Tim Smith and the new business model for racing (832 Views)
Posted by:
Thehoarsehorseplayer (IP Logged)
Date: September 06, 2004 02:10PM
Tim Smith declined the NYRA job this week saying, "I can make a bigger contribution to racing in New York working on a new business model for the industry."
Would anybody care to speculate what that new model might be?
As I see it this is the crossroads racing is at: either tracks figure out how to get the $200, and $2,000 bettors back to their facilities or there is no long-term reason for regional racetracks to exist.

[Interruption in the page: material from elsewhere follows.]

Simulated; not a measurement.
{"formula": "SrAs2O6", "space_group": "P-31m", "property": "point defect", "of": {"defect": "F on O's site"}, "method": {"name": "HSE06 supercell at one k-point, with the atoms held where r²SCAN left them after a search in PBEsol, and corrected for its size", "program": "VASP 6.6.1, with our DFT code for the band gap and the permittivities, and pydefect 0.10.1 for the correction"}, "notes": ["Charges from +1 to −1 were calculated, in a supercell of 72 atoms whose images lie 9.7 Å apart. There, at one mean-value k-point, away from Γ, VASP relaxed ten defect structures with PBEsol, and then, with r²SCAN, the best at each charge that the defect held. A relaxation stops, often at its first step in the second functional, once it is predicted to gain under 4 meV more in the first or 8 meV in the second, and that gain is counted. One that runs out of steps may have up to 50 meV left. The size correction (after Kumagai and Oba) uses a static permittivity of 6.9 to 11.0 by axis.", "Only the nearest neighbours are listed, so longer bonds may be left out.", "The remaining notes are on the crystal's structure and ground state.", "The gap in r²SCAN is typically 20 to 30% too narrow, by our tests."], "caution": "Some of these results are doubtful; see the notes after them.", "structure": {"cell": {"a": 4.871, "c": 5.461}, "sites": [["Sr", "1a", 0, 0, 0], ["As", "2d", "1/3", "2/3", 0.5], ["O", "6k", 0.3829, 0, 0.31]], "relaxed_in": "r²SCAN", "starting_structure": "a calculated one from the Materials Project"}, "values": {"host_band_gap_eV": 5.59, "stable_charges": [1, -1], "further_charges_may_be_stable": true, "transition_levels": [{"charges": "+1/-1", "above_valence_band_eV": 4.47, "below_conduction_band_eV": 1.12}]}, "ground_state": {"method": "r²SCAN", "program": "our DFT code", "energy_above_hull_meV_per_atom": 0, "magnetic_order": "none"}, "notes_on_the_results": {"notes": ["VASP then ran HSE06 on three of the defect's structures and on the perfect cell, with the atoms held. Those are the states that were stable in r²SCAN or might become so, and the hybrid hasn't tested any other charge. The valence-band top is the perfect cell's highest level, moved by r²SCAN's step from its k-point to the true top, and the gap of 5.6 eV is HSE06's by our DFT code.", "As the Fermi level rises through the gap, the defect's charge goes from +1 to −1. (+1/−1) lies 4.47 eV above the valence-band top and 1.12 eV below the conduction-band bottom. It takes more than one electron at once, but there the charge 0 lies 0.07 eV higher, so near that a negative U isn't shown.", "Counting from the valence-band top, the study from r²SCAN's energies, in the same gap, has (+1/−1) at 4.42 eV.", "At a charge of +1, it has 2 As at 2.05 Å, 1 O at 2.38 Å and 1 Sr at 2.52 Å, where O had 2 As at 1.84 Å, 1 O at 2.37 Å and 1 Sr at 2.52 Å. At a charge of −1, it has 1 As at 1.93 Å, 1 O at 2.35 Å and 1 Sr at 2.38 Å, where O had 2 As at 1.84 Å and 1 Sr at 2.52 Å (of which 1 As is now 2.47 Å away), and lies 0.6 Å off the site.", "HSE06 often makes so wide a gap too narrow, by a few tenths of an eV or, in the widest, by over 2 eV, so levels may lie further from one edge or both than is given, and one just inside the true gap may be missed.", "Another form of this crystal is 1 meV per atom lower, so this one may be unstable to a distortion that this supercell can't hold."], "on_the_method": {"known_error": "Twenty donors' levels were 0.13 eV from measured ones on average, but the eight deeper than 0.1 eV were 0.3 off and the worst 1.2."}}, "run_times": {"this_property": ["Our DFT code, r²SCAN single point (9 atoms, 96 k-points): 3 s on 4 vCPUs (AMD EPYC 9R45).", "Our DFT code, HSE06 single point with band energies (9 atoms, 4×4×4 k-mesh, bands at 5 k-points): 32 s on 16 vCPUs (Intel Xeon).", "Our DFT code, r²SCAN single point with band energies (9 atoms, 6×6×6 k-mesh, bands at 4 k-points): 6 s on 4 vCPUs (Intel Xeon).", "Our DFT code, r²SCAN DFPT Γ-point phonons, permittivity and Born charges with their ground state (9 atoms, 96 k-points, further k-points of its own for the field's response): 12 s on 16 vCPUs (AMD EPYC).", "pydefect, finite-size charge corrections, 11 runs: 2 to 3 s each on 4 vCPUs, summing to 24 s.", "Its runs, timed or not, include those on the perfect crystal, and the semilocal search for the defect's structures."]}}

If simulacasting is the future of racing, then the economics of scale would dictate that a few tracks could be built in one centralized area of the country (think of any of the mid-western states with depressed economies and lots of cheap land) where cost redunancies for owners and operators would be eliminated and racing could be conducted on a twenty-four hour basis for the simulcast market.
In such a climate of cheaper operating expenses, combined with a legislature eager to welcome their new industry, takeout also could, and would, be greatly reduced.
But then, of course, I would like to see the regional tracks stay in business. And I was hoping that some alternative business models might be proposed that would insure not only growth in handle, but increased profitability for the regional operators.
Or, what do you think Tim Smith has in mind when he talks about, "working on a new business model for the industry?"